We learned the hard way that a 7 song set can't be done in three weeks, especially when four of them were new.
#14
In my high school band, we had a singer with this same issue at one point. Practice is definitely the best fix. One trick though that I would always use (and this kind of depends on the style of your band) but we tended to do reeeeeally stupid shit on stage....like jumping off of amps and bass drums and just being totally stupid....so if we were in the first song and i could tell she was nervous, i'd make a point to walk over to her and do something dumb...like maybe start playing with only one hand and with the other hand force her to headbang, or somethin like that. If they're nervous, and you do something stupid to make them laugh, it'll instantly loosen them up a bit. Just do whatever you have to do to make the singer comfortable
#16
The only real long term solution is to get him as much experience as possible.

I wouldn't suggest using anything like booze or drugs, then he'll feel that he'll have to be in that state to be confident on stage, which can ruin performance, and it sounds like it could lead to bad situations (don't want to turn someone into an alcoholic cos you want him to be cool on stage! ).

Generally, just get him to man up. Secure gigs (or slots at an open mic night or something if you don't want to **** any gigs up) so that he HAS to get on stage and face his nerves.
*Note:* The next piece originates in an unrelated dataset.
0.5, 0.3333, 0.1231], ["N", 0.6667, 0.6667, 0.1231], ["N", 0.8333, 1.0, 0.1231], ["N", 0.6667, 0.1667, 0.1231], ["N", 0.8333, 0.5, 0.1231], ["N", 0.0, 0.8333, 0.1231], ["N", 1.0, 0.3333, 0.1231], ["Ga", 0.1667, 0.6667, 0.1644], ["Ga", 0.3333, 1.0, 0.1644], ["Ga", 0.1667, 0.1667, 0.1644], ["Ga", 0.3333, 0.5, 0.1644], ["Ga", 0.5, 0.8333, 0.1644], ["Ga", 0.5, 0.3333, 0.1644], ["Ga", 0.6667, 0.6667, 0.1644], ["Ga", 0.8333, 1.0, 0.1644], ["Ga", 0.6667, 0.1667, 0.1644], ["Ga", 0.8333, 0.5, 0.1644], ["Ga", 0.0, 0.8333, 0.1644], ["Ga", 1.0, 0.3333, 0.1644], ["N", 0.0, 0.5, 0.1779], ["N", 0.1667, 0.8333, 0.1779], ["N", 0.0, 0.0, 0.1779], ["N", 0.1667, 0.3333, 0.1779], ["N", 0.3333, 0.6667, 0.1779], ["N", 0.3333, 0.1667, 0.1779], ["N", 0.5, 0.5, 0.1779], ["N", 0.6667, 0.8333, 0.1779], ["N", 0.5, 0.0, 0.1779], ["N", 0.6667, 0.3333, 0.1779], ["N", 0.8333, 0.6667, 0.1779], ["N", 0.8333, 0.1667, 0.1779], ["Ga", 0.0, 0.5, 0.2192], ["Ga", 0.1667, 0.8333, 0.2192], ["Ga", 0.0, 0.0, 0.2192], ["Ga", 0.1667, 0.3333, 0.2192], ["Ga", 0.3333, 0.6667, 0.2192], ["Ga", 0.3333, 0.1667, 0.2192], ["Ga", 0.5, 0.5, 0.2192], ["Ga", 0.6667, 0.8333, 0.2192], ["Ga", 0.5, 0.0, 0.2192], ["Ga", 0.6667, 0.3333, 0.2192], ["Ga", 0.8333, 0.6667, 0.2192], ["Ga", 0.8333, 0.1667, 0.2192], ["N", 0.1667, 0.6667, 0.2327], ["N", 0.3333, 1.0, 0.2327], ["N", 0.1667, 0.1667, 0.2327], ["N", 0.3333, 0.5, 0.2327], ["N", 0.5, 0.8333, 0.2327], ["N", 0.5, 0.3333, 0.2327], ["N", 0.6667, 0.6667, 0.2327], ["N", 0.8333, 1.0, 0.2327], ["N", 0.6667, 0.1667, 0.2327], ["N", 0.8333, 0.5, 0.2327], ["N", 0.0, 0.8333, 0.2327], ["N", 1.0, 0.3333, 0.2327], ["H", 0.3333, 1.0, 0.2543], ["H", 0.1667, 0.1667, 0.2543], ["H", 0.3333, 0.5, 0.2543], ["H", 0.5, 0.8333, 0.2543], ["H", 0.6667, 0.6667, 0.2543], ["H", 0.6667, 0.1667, 0.2543], ["H", 0.8333, 0.5, 0.2543], ["H", 0.0, 0.8333, 0.2543], ["H", 1.0, 0.3333, 0.2543], ["O", 0.5613, 0.6193, 0.8923], ["O", 0.4725, 0.6316, 0.8231], ["Ga", 0.126, 0.1481, 0.9423], ["Ga", 0.7974, 0.4556, 0.7144], ["O", 0.1106, 0.2232, 0.9071], ["O", 0.0933, 0.1258, 0.6824], ["O", 0.0523, 0.0587, 0.8627], ["O", 0.5604, 0.8484, 0.9207], ["O", 0.0236, 0.524, 0.6311], ["Ga", 0.965, 0.2457, 0.8911], ["O", 0.1381, 0.6722, 0.766], ["O", 0.6369, 0.6511, 0.6707], ["O", 0.7441, 0.4272, 0.788], ["O", 0.7093, 0.9424, 0.8163], ["O", 0.628, 0.3722, 0.8587], ["Ta", 0.4315, 0.9881, 0.864], ["O", 0.004, 0.4716, 0.9608], ["O", 0.4485, 0.7985, 0.776], ["Ta", 0.6279, 0.8068, 0.8874], ["O", 0.2899, 0.3321, 0.8524], ["Ga", 0.5698, 0.2973, 0.8929], ["O", 0.3238, 0.1215, 0.7458], ["Ga", 0.8182, 0.8348, 0.9492], ["O", 0.1256, 0.0041, 0.9126], ["O", 0.4878, 0.9758, 0.9635], ["O", 0.6283, 0.1365, 0.6765], ["Ta", 0.0076, 0.1841, 0.6545], ["O", 0.521, 0.517, 0.6274], ["O", 0.2576, 0.8469, 0.8467], ["O", 0.8228, 0.5303, 0.6786], ["O", 0.2067, 0.9596, 0.8022], ["O", 0.3223, 0.5039, 0.7755], ["O", 0.7924, 0.1805, 0.9086], ["Ta", 0.0092, 0.6754, 0.6541], ["O", 0.5209, 0.0248, 0.6323], ["Ta", 0.9454, 0.5566, 0.7713], ["O", 0.361, 0.1556, 0.6297], ["Ta", 0.6346, 0.3131, 0.8224], ["Ta", 0.9789, 0.3245, 0.817], ["O", 0.1928, 0.8234, 0.9613], ["Ga", 0.2308, 0.9583, 0.9354], ["O", 0.5127, 0.4097, 0.8164], ["Ta", 0.9262, 0.9213, 0.6963], ["O", 0.0118, 0.0569, 0.6294], ["O", 0.9583, 0.4707, 0.7296], ["O", 0.5249, 0.4887, 0.9545], ["Ga", 0.6003, 0.3273, 0.7601], ["O", 0.1467, 0.3398, 0.6305], ["Ga", 0.4324, 0.6818, 0.7019], ["O", 0.3318, 0.6509, 0.6274], ["O", 0.937, 0.2022, 0.8539], ["O", 0.162, 0.3183, 0.9611], ["Ga", 0.3132, 0.1212, 0.7847], ["O", 0.4078, 0.3143, 0.9044], ["O", 0.6862, 0.7333, 0.7778], ["Ga", 0.6929, 0.4926, 0.9467], ["Ga", 0.1828, 0.5138, 0.6499], ["Ga", 0.4932, 0.6561, 0.6457], ["O", 0.6547, 0.2965, 0.7269], ["Ga", 0.6882, 0.6512, 0.7441], ["O", 0.5064, 0.2003, 0.7889], ["Ta", 0.8981, 0.0172, 0.8316], ["O", 0.2632, 0.2522, 0.794], ["O", 0.0124, 0.4052, 0.9133], ["O", 0.7058, 0.3489, 0.9648], ["O", 0.999, 0.7859, 0.8645], ["O", 0.6645, 0.8158, 0.9652], ["Ga", 0.0982, 0.5028, 0.7059], ["Ta", 0.8349, 0.3153, 0.9368], ["Ta", 0.6516, 0.9972, 0.6593], ["O", 0.2763, 0.1235, 0.9581], ["O", 0.7258, 0.4094, 0.9158], ["Ta", 0.2361, 0.1908, 0.8779], ["O", 0.8326, 0.5997, 0.7432], ["O", 0.5326, 0.8506, 0.6832], ["O", 0.5391, 0.1121, 0.8363], ["O", 0.6291, 0.8389, 0.6312], ["O", 0.642, 0.3381, 0.6314], ["Ta", 0.6617, 0.5123, 0.6553], ["O", 0.9703, 0.4061, 0.7824], ["O", 0.9764, 0.8126, 0.6752], ["O", 0.1355, 0.8108, 0.6302], ["O", 0.828, 0.1504, 0.6342], ["O", 0.5169, 0.6325, 0.7283], ["O", 0.5491, 0.4589, 0.7545], ["O", 0.9809, 0.9954, 0.9622], ["O", 0.06, 0.3678, 0.6777], ["Ta", 0.2457, 0.1385, 0.7129], ["O", 0.8163, 0.8494, 0.9113], ["Ta", 0.5751, 0.7775, 0.7985], ["O", 0.2788, 0.3187, 0.7198], ["Ga", 0.4362, 0.4872, 0.9183], ["O", 0.7893, 0.807, 0.7201], ["O", 0.5178, 0.114, 0.895], ["Ta", 0.4032, 0.8238, 0.9402], ["O", 0.3125, 0.6576, 0.9632], ["O", 0.8282, 0.1888, 0.9633], ["O", 0.2685, 0.6045, 0.7245], ["O", 0.3503, 0.5598, 0.6727], ["O", 0.0657, 0.9861, 0.7246], ["Ga", 0.159, 0.47, 0.9408], ["Ga", 0.2858, 0.6466, 0.7635], ["O", 0.8323, 0.0204, 0.6776], ["Ta", 0.0886, 0.824, 0.8281], ["O", 0.3138, 0.8747, 0.9127], ["Ga", 0.3903, 0.4582, 0.7436], ["O", 0.8347, 0.6323, 0.6302], ["O", 0.1665, 0.4362, 0.824], ["O", 0.3088, 0.5409, 0.9175], ["O", 0.9588, 0.157, 0.8023], ["O", 0.8253, 0.6687, 0.9606], ["O", 0.9593, 0.9028, 0.8182], ["O", 0.816, 0.3322, 0.8298], ["O", 0.5361, 0.353, 0.6762], ["O", 0.9827, 0.6594, 0.8071], ["Ga", 0.9652, 0.8966, 0.8865], ["O", 0.5174, 0.868, 0.8675], ["Ta", 0.3502, 0.4197, 0.8145], ["Ta", 0.4917, 0.1786, 0.6572], ["O", 0.3458, 0.0961, 0.6857], ["O", 0.1234, 0.6381, 0.6784], ["O", 0.7861, 0.8894, 0.8631], ["O", 0.3163, 0.0915, 0.8658]]}, "structure_after_r2scan": {"lattice_angstrom": [[9.567, 5.524, 0.0], [-9.567, 5.524, 0.0], [0.0, 0.0, 47.385]], "sites_fractional": [["Ga", 0.0016, 0.5022, 0.5924], ["Ga", 0.167, 0.8341, 0.5917], ["Ga", 0.0029, 0.0067, 0.5922], ["Ga", 0.1686, 0.3351, 0.5913], ["Ga", 0.3329, 0.6682, 0.5894], ["Ga", 0.3367, 0.1669, 0.592], ["Ga", 0.5013, 0.4996, 0.5893], ["Ga", 0.6654, 0.837, 0.5921], ["Ga", 0.5004, 0.001, 0.5932], ["Ga", 0.666, 0.3346, 0.5925], ["Ga", 0.8348, 0.6669, 0.5913], ["Ga", 0.8332, 0.1676, 0.5938], ["N", 0.1655, 0.6679, 0.5776], ["N", 0.3341, 0.9986, 0.5787], ["N", 0.1717, 0.1698, 0.5785], ["N", 0.334, 0.4995, 0.5774], ["N", 0.5003, 0.8369, 0.5779], ["N", 0.5011, 0.3332, 0.5775], ["N", 0.6703, 0.6721, 0.5784], ["N", 0.8332, 0.0021, 0.5791], ["N", 0.6683, 0.1685, 0.5795], ["N", 0.834, 0.4994, 0.5785], ["N", 1.0, 0.8376, 0.5792], ["N", 0.9988, 0.3333, 0.5792], ["Ga", 0.166, 0.6667, 0.537], ["Ga", 0.3338, 0.9996, 0.5376], ["Ga", 0.1678, 0.1673, 0.5374], ["Ga", 0.333, 0.4994, 0.5367], ["Ga", 0.5003, 0.8346, 0.5372], ["Ga", 0.5001, 0.3327, 0.537], ["Ga", 0.6678, 0.6682, 0.5373], ["Ga", 0.8332, 0.0005, 0.5378], ["Ga", 0.6671, 0.1669, 0.5381], ["Ga", 0.8333, 0.4993, 0.5375], ["Ga", 1.0, 0.8342, 0.5377], ["Ga", 0.9991, 0.3331, 0.5378], ["N", 0.0, 0.5, 0.5238], ["N",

Tell him to stare everyone in the venue in the eyes at least once each. It has always helped me, I read about it years ago, but it's real good with bridging the gap between you and the audience.
There are plenty of other tips and stuff, but the best way to counter nerves on stage, is to just know everything perfectly. Be warmed up and prepared prior, then there'll be nothing to worry about, aside from the fear of being on stage, but it'll get to a point where it should work itself away eventually.

Anyway, best way to get rid of the fear of it, is to do it as much as possible.
#17
Quote by Darkness in Zero
might not be your style, but what i was talkin about is pretty much at 1:04 of this
http://www.youtube.com/watch?v=kh0KXb0Wdoc
just silly stuff like that


Definitely not our style. We like to rock, but not rock *that* hard!
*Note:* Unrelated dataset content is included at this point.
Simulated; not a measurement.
{"formula": "Au4Ga", "space_group": "Cmmm", "property": "orbital make-up of the electronic states", "method": {"name": "r²SCAN, with Löwdin's projections of the states", "program": "our DFT code", "known_error": "In our tests on 61 crystals, our DFT code and VASP agreed within 0.05 eV on a centre and 1 point on a share nine times in ten, but another choice of orbitals often changes a share by 10 to 60% of itself, and typically moves a centre by 0.1 eV, or by 0.3 for an early metal's d and 0.7 for a metal's p."}, "notes": ["Our DFT code projects the states on free atoms' orbitals, made orthogonal by Löwdin's method, and our own script averages over energy, so counts and shares are approximate.", "A shell's centre is the mean energy of the middle 80% of its filled states, over all its element's atoms, and its marks are the means around their 10% and 90% points. Its count includes its share of the bonds, so a formally empty shell has one too.", "Energies are from the Fermi level, and states are counted down to −12 eV, or −17 for Ga 4s and Ga 4p. A shell may have gaps between its marks, so its centre is a mean and needn't be a level. Weight in a distant band can pull a mark far out, and the centre too.", "Densities of states are of both spins, and are converged to about 5%, except beside narrow peaks and in dips. Those at the Fermi level are averaged over about 0.1 eV, so beside a steep edge they take in its tail.", "The rest of the states lies in shells that aren't named, such as most elements' outer s, or in no orbital, as between the atoms. Most metals' empty p shells aren't projected on, so their neighbours' counts and shares take in part of that weight.", "These states are calculated without spin–orbit coupling, which would split Au 5d."], "structure": {"cell": {"a": 3.955, "b": 11.735, "c": 3.969}, "sites": [["Au", "4i", 0, 0.3475, 0], ["Au", "4j", 0, 0.1476, 0.5], ["Ga", "2a", 0, 0, 0]], "relaxed_in": "r²SCAN", "starting_structure": "a calculated one from the Alexandria database"}, "values": {"filled_shells": {"Au 5d": {"electrons_per_atom": 9.7, "centre_eV": -4.69, "lower_mark_eV": -6.5, "upper_mark_eV": -3.0}, "Ga 4s": {"electrons_per_atom": 1.4, "centre_eV": -7.12, "lower_mark_eV": -9.6, "upper_mark_eV": -1.4}, "Ga 4p": {"electrons_per_atom": 2.4, "centre_eV": -4.27, "lower_mark_eV": -7.5, "upper_mark_eV": -0.7}}, "states_at_the_fermi_level_per_eV_per_atom": 0.32, "mean_states_per_eV_per_atom_in_ranges_from_the_fermi_level": {"−1.5 to 0 eV": 0.28, "−0.3 to 0 eV": 0.28, "0 to 0.3 eV": 0.35, "0 to 1.5 eV": 0.32}, "shares_at_the_fermi_level_percent": {"Au 5d": 28, "Ga 4p": 27, "Ga 4s": 6, "the rest": 39}, "states_at_the_fermi_level_per_eV_per_atom_of_its_element": {"Au 5d": 0.11, "Ga 4s": 0.09, "Ga 4p": 0.43}}, "ground_state": {"method": "r²SCAN", "program": "our DFT code", "energy_above_hull_meV_per_atom": 23, "magnetic_order": "none"}, "notes_on_the_results": {"notes": ["Within 1.5 eV of the Fermi level the density of states, per eV and atom and averaged over about 0.1 eV, is highest (0.35) at +0.15 eV. Within 1.5 eV of the Fermi level it is lowest (0.23) at −0.60 eV."]}, "run_times": {"this_property": ["Our DFT code, r²SCAN single point with density of states (5 atoms, 900 k-points, 5,508-point k-mesh for the density of states): 11 s on 16 vCPUs (AMD EPYC)."]}}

As for doing crazy things, that's one thing the rest of the band (me included) can work on. I get into it *too* much so I start playing off time cause I'm too busy head banging and jumping around
#18
Quote by You Ruined It
Definitely not our style. We like to rock, but not rock *that* hard!

The link was more an example of things you can do to get your singer movin than a musical example haha
#19
Quote by You Ruined It
I think the ultimate factor was we didn't have a lot of time. Most of the practice was individual and we only had time to do one dress rehearsal. In the future we're gonna cut the set to a few songs and get those down perfectly, and then work our way up from there..


Yes. This was the problem.

Your bandmates need to be supportive of the singer, not upset at him, under these circumstances.

You need to run every song so that you can run it two or three times in practice - all band members there - and be happy with all three performances. Do that with every song. THEN do a dress rehearsal.

Then after the dress rehearsal, talk about what worked well, what didn't ...

... and do it again.

When the Rolling Stones do a tour, they do WEEKS of rehearsals. Professional, experienced musicians who have done these songs hundreds (if not thousands) of times, they still get together for multiple weeks and go through this process - playing all the songs they think they might want to play, tweaking them, winnowing down to the songs they'll do on the tour ... and then dress-rehearsing the !*&@^ out of them.

The Rolling Stones. You know - the guys who have been doing this since before 99% of the users on this forum were born.

It only looks effortless.
#20
Also want to agree on the don't-use-booze-or-drugs route.

One drink can help steady the nerves ... but it actually does bad things to your throat and singing voice. It does bad things to your coordination, too, for the rest of you.

But more to the point, it's a crutch. If you want to connect with your audience, you need to have a confidence that comes from control, not a confidence that comes from being numb.